In the 1850s, work gangs leveled this railway bed by cutting through hills and ﬁlling in valleys. They established culverts where the mounded earth would have otherwise blocked streams. To construct such facilities, they ﬁrst laid down a bed of heavy timbers, which established the proper fall for the water. Two rows of large stones, capped with more stones, then created a solid tunnel through which water could drain.
A substantial culvert in this location stood for more than a century. The upstream end had been reinforced with a stone headwall, which protected it from storms and ﬂooding. The downstream end was not as heavily constructed and eventually collapsed, causing the embankment to start to fall away. A new concrete culvert has allowed the railway bed to be restored.
In constructing culverts and bridges along this railway, work crews did not want to haul heavy stones any further than necessary. They quarried their building materials from nearby sources, including the streambed. Note the row of drill marks on the stone in the center. The part of the stone split off from this one was hauled away as construction material.

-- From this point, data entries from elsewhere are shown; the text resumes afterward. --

{"compound": "La3RhAg", "space_group": "Cmcm", "system": "(111) surface", "method": "ML-r²SCAN", "work function φ [eV]": 2.74}
{"compound": "InZn4Fe15 (1 0 2) surface", "space_group": "P4/mmm, No. 123", "method": "ML-r²SCAN", "work function φ [eV]": 4.34}
{"compound": "Zn2Mn (0 1 0) surface", "space_group": "Cmcm, No. 63", "method": "ML-r²SCAN", "work function φ [eV]": 4.35}
{"compound": "GaNiZr4 (1 0 1) surface", "space_group": "P4/mcc, No. 124", "method": "ML-r²SCAN", "work function φ [eV]": 3.59}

Compound & Space group & Functional & Remark & Highest phonon wavenumber at q = 0 (without LO–TO splitting) [cm-1] \\
\hline
Hf$_3$Zr$_2$Ti$_4$O$_{19}$ & Pnma & ML-r²SCANh & without LO-TO splitting & 946 \\
SrNiP$_2$O$_7$ & P2$_1$/c & ML-r²SCAN+U & without LO-TO splitting & 1224 \\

# Values estimated by a neural network

crystal, space group, case, method, ionization potential (IP) [eV]
tetragonal BaLa2FeS5, No. 140, "(001) face, from the bulk band edges", ML-DFT-HSE06, 5.33
monoclinic RaSrZrSe4, No. 11, "(001) face, from the bulk band edges", ML-DFT-HSE06, 4.29
orthorhombic MgZnBeO3, No. 31, "(101) face, from the bulk band edges", ML-DFT-r2SCAN, 6.13
cubic Sr3BiN, No. 221, "(100) face, from the bulk band edges", ML-r2SCAN+rVV10, 2.25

Output of a DFT surrogate for materials that may not exist

monoclinic Sr<sub>2</sub>GdCl<sub>7</sub>(001) (P2<sub>1</sub>/c, #14), from the bulk band edges / ML-r2SCAN+rVV10 / E<sub>vac</sub> − E<sub>VBM</sub>: 7.31 eV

Neural-network predictions for known or invented materials (not first-principles results)

Calculations on TlNpMg2KGe2Br14 (P-31c, no. 163) with ML-HSE06 yield a predicted band-gap energy of 2.24 eV.
Calculations on PtCa2SiO6 (P21/c, no. 14) with ML-HSE06 yield a predicted band-gap energy of 2.75 eV.
Calculations on C12H12N2O7 (P21212, no. 18) with ML-HSE06 yield a predicted band-gap energy of 3.80 eV.
Calculations on Cs5CoSe4 (Pbca) with ML-HSE06 yield a predicted band-gap energy of 1.88 eV.
With ML-HSE06, we obtain for Bi2Pt2FeSc (Pmn21, no. 31) a predicted band-gap energy of 0.00 eV.
With an ML model of an optimally tuned hybrid with spin-orbit coupling, we obtain for Ga2AgSbP4 (I-42m, no. 121) a predicted band-gap energy of 1.15 eV.
With ML-HSE06, we obtain for Ag2NCu2F3 (Cmcm, no. 63) a predicted band-gap energy of 1.66 eV.
With ML-HSE06, we obtain for InKSiS4 (Cmcm, no. 63) a predicted band-gap energy of 2.74 eV.
Calculations on Tl2Ta3USrO13 (P21212, no. 18) with ML-HSE06 yield a predicted band-gap energy of 2.40 eV.
With ML-HSE06, we obtain for Nb3AlO6 (P63/mcm, no. 193) a predicted band-gap energy of 1.81 eV.
With ML-HSE06, we obtain for Li3VO4·8H2O (P1, no. 1) a predicted band-gap energy of 5.68 eV.
With ML-HSE06, we obtain for Ta2BaK2O7 (I4/mmm, no. 139) a predicted band-gap energy of 3.53 eV.
With ML-HSE06, we obtain for BeLiRbH4 (Pmmn, no. 59) a predicted band-gap energy of 5.56 eV.
With ML-HSE06, we obtain for Zn4NiLa (F-43m, no. 216) a predicted band-gap energy of 0.00 eV.
Calculations on Pa7H2C7O2 (I4/mmm, no. 139) with ML-HSE06 yield a predicted band-gap energy of 0.00 eV.
With ML-HSE06, we obtain for BiAs3Se6 (Pmc21) a predicted band-gap energy of 1.21 eV.
With an ML model of an optimally tuned hybrid, we obtain for C2H5O5P (P212121, no. 19) a predicted band-gap energy of 9.94 eV.
Calculations on NaScTi2Se2S4 (C2/m) with ML-HSE06 yield a predicted band-gap energy of 1.09 eV.
With ML-HSE06, we obtain for Bi2AgNb2La3O13 (P21/c, no. 14) a predicted band-gap energy of 3.35 eV.
With ML-HSE06, we obtain for LaScTe3 (Fddd, no. 70) a predicted band-gap energy of 0.78 eV.
Calculations on HgMnCl4 (P4/nnc, no. 126) with ML-HSE06 yield a predicted band-gap energy of 3.09 eV.
With ML-HSE06, we obtain for Tl3Ta6Pu2KO24 (P21/c, no. 14) a predicted band-gap energy of 2.55 eV.
Calculations on ZnCa2As2 (Pmmn, no. 59) with ML-HSE06 yield a predicted band-gap energy of 1.06 eV.
Calculations on Al2Zn3N24 (P21/c, no. 14) with ML-HSE06 yield a predicted band-gap energy of 4.48 eV.
Calculations on LiCuI2 (I-42d) with ML-HSE06 yield a predicted band-gap energy of 3.77 eV.
Calculations on Bi3ScS6 (I41/amd, no. 141) with ML-DD-r2SCANH with spin-orbit coupling yield a predicted band-gap energy of 1.38 eV.
Calculations on Al3YC3 (P63mc, no. 186) with ML-HSE06 yield a predicted band-gap energy of 0.73 eV.
Calculations on MnMg11Se8As4 (P1, no. 1) with ML-DD-RSH-CAM with r2SCAN's spin-orbit coupling yield a predicted band-gap energy of 2.07 eV.
Calculations on Mg3LaN3 (Pc, no. 7) with ML-HSE06 yield a predicted band-gap energy of 2.51 eV.
Calculations on VLaBaSeS2 (Cmcm, no. 63) with ML-GW (G₀W₀@r2SCAN) yield a predicted band-gap energy of 0.62 eV.
With ML-HSE06, we obtain for Ba4Mg2Sr2NAs3F4 (Amm2) a predicted band-gap energy of 1.81 eV.
With ML-HSE06, we obtain for MgY2GeO6 (R-3, no. 148) a predicted band-gap energy of 6.50 eV.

A stone headwall, once located in the stream valley in front of you, protected this rail embankment from flooding. When the downstream end
of the culvert failed, the embankment eroded severely and the entire culvert had to be replaced before this trail could be built.
This 1934 map shows the Virginia Central Railway, then in active use, coursing through the Hazel Run valley and connecting with the Richmond, Fredericksburg & Potomac Railroad, in Fredericksburg. The road labeled as Jefferson Davis Highway is Lafayette Boulevard. The U.S. Route 1 Bypass had not yet been built.